Monday, April 30, 2012

Is God Watching?

As I read Mercy, I marked pages and specific lines that stood out to me
for one reason or another, as is my custom with most books. In going
back over the pages, I noticed that I had unwittingly marked mostly
quotes that correlated to each other, quotes about God and faith. I was
raised Roman Catholic, and attended Catholic school for 14 years. I
took theology class every day and went to mass at least once a week. I
was raised to believe.

But sometimes things happen that shake your faith, and I think that
because I have had that experience, I can relate to some of the things
that not-Andrea expresses. True, a lot of her quotes are blasphemous,
and most likely meant simply to shock. Those words are expressed by
Andrea the adult, the angry woman, lashing out. The words that struck
me the most came from Andrea the child, the part of the story that I
see most as being autobiographical.

Andrea had something happen to her when she was young. I want to
emphasize happen TO her because what occurred was out of her control.
It was not her fault, no matter how much she may blame herself. She had
been raised to believe in God, a God that wants the best for His
children. She went to temple and Hebrew school and did all the things
that she was told that she should to make God happy. But still
something horrible happened to her.

What happened to me was not what happened to Andrea, but I cannot say
that it was more or less bad. No one hurt me, no one touched me.
Nothing like that. Just like what happened to Andrea, what happened to
me should not happen to any child, it is just simply not fair…or at
least that is what all of the adults around me have always said. I
remember wondering why people said that, why how I was feeling would
change if I were older. Why it would be less horrible and wrong and
unfair. But I never told anyone that. I never knew it was something
someone else thought.
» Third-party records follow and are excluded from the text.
DFT results

GGA-PBE run on Zn2PCl in P-4m2 finished: formation energy from the elements = -0.18 eV atom⁻¹
GGA-PBEsol run on berlinite AlPO4 in P3121 (remark: doubtful: it includes the strain energy of another functional's geometry) finished: formation energy from the elements = -2.56 eV atom⁻¹; vs experiment: formation enthalpy -1734 kJ/mol (298.15 K, HF solution calorimetry of Juza et al.)
DFT-LDA run on ordered TiSi0.75Ge0.25 in P2/m (remark: doubtful: it includes the strain energy of another functional's geometry) finished: formation energy from the elements = -0.58 eV atom⁻¹
PBE+D3 run on Sn3S2Se4 in P3m1 (remark: doubtful: it includes the strain energy of another functional's geometry) finished: formation energy from the elements = -0.35 eV atom⁻¹
PET-OMat-S+D3(BJ) (machine-learned potential) run on ordered GaP0.8As0.2 in I-4 finished: formation energy from the elements = -0.38 eV atom⁻¹
GGA-PBE run on InAlO3 in R32 finished: formation energy from the elements = -2.18 eV atom⁻¹
GGA-PBEsol run on CsRbAgSbCl6 in F-43m finished: formation energy from the elements = -1.32 eV atom⁻¹
revPBE+D3(BJ) run on K5LiSe3 in P-62m finished: formation energy from the elements = -1.04 eV atom⁻¹
r²SCAN run on Ge3SSeTe in P3m1 finished: formation energy from the elements = -0.10 eV atom⁻¹
PBE+U run on YCoWO6 in P-31c finished: formation energy from the elements = -2.50 eV atom⁻¹
GGA-PBEsol run on Y4PTe3 in Pm-3m finished: formation energy from the elements = -1.41 eV atom⁻¹
AM05 run on PdNi3Ge2Si2 in Pm (remark: doubtful: it includes the strain energy of another functional's geometry) finished: formation energy from the elements = -0.44 eV atom⁻¹
SCAN run on TaTi2C3 in Immm (remark: doubtful: it includes the strain energy of another functional's geometry) finished: formation energy from the elements = -0.96 eV atom⁻¹
PBE+U run on Mn2NiP2O8 in P21/c finished: formation energy from the elements = -2.39 eV atom⁻¹
GGA-PBE run on layered hexagonal AlN in P63/mmc, started as P63/mmc finished: formation energy from the elements = -1.30 eV atom⁻¹; vs experiment: AlN (wurtzite, P63mc): formation enthalpy -318.4 kJ/mol (300 K)
PET-OMat-S+D3(BJ) (machine-learned potential) run on BiSbSe2I2 in Pmn21 finished: formation energy from the elements = -0.53 eV atom⁻¹
GGA-PBEsol run on FeCoNi2 in Pmm2 finished: formation energy from the elements = -0.06 eV atom⁻¹
rev-vdW-DF2 run on MgB2H8 in P-3m1 finished: formation energy from the elements = -0.11 eV atom⁻¹
MACE-MPA-0 (machine-learned potential) run on MoTiN2 in P4/mmm finished: formation energy from the elements = -0.98 eV atom⁻¹
GGA-PBE run on Co13Ga6Al7 in R-3 finished: formation energy from the elements = -0.31 eV atom⁻¹
PET-MAD-S 1.6 (machine-learned potential) run on InGa3Al2Sb6 in Cm finished: formation energy from the elements = -0.23 eV atom⁻¹
r²SCAN run on TlGaTe2 in I4/mcm finished: formation energy from the elements = -0.46 eV atom⁻¹
GGA-PBEsol run on PdNiSi in F-43m finished: formation energy from the elements = -0.21 eV atom⁻¹
DFT-LDA run on Zn2HfO4 in Fd-3m (remark: doubtful: it includes the strain energy of another functional's geometry) finished: formation energy from the elements = -2.47 eV atom⁻¹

And then Andrea wrote this:

"…I cried because I wanted God to know something had happened and I was
a child and I wanted God to say why it was less bad if I wasn't a child
because I was still the same me if I was or if I wasn't…. And for the
first time I wanted to be grown up because all the adults said it was
less bad."

We discussed at length in class early in the semester why we feel,
collectively as a society and as a microcosm of that society, our
class, that horrible things are more horrible when they happen to a
child. We tried to explain it but we never really quite got there. I
know that I never have.

I do know that like young Andrea, I was angry at God. I had to blame
someone because something happened TO me, something that I could not
blame myself for, or so everyone told me. At least Andrea had a
tangible person to blame, a man who had hurt her. But still, she did
not know that man, that man did not know her. God knows her, God
created her, God is supposed to watch over her. If there is a God, if
God really loves us, then why does He let horrible things happen? Why
does He let them happen to children? Was it really that He was looking
away for a second like Andrea thinks? Was He too busy to notice what
was happening to us? Or was He there, letting it happen?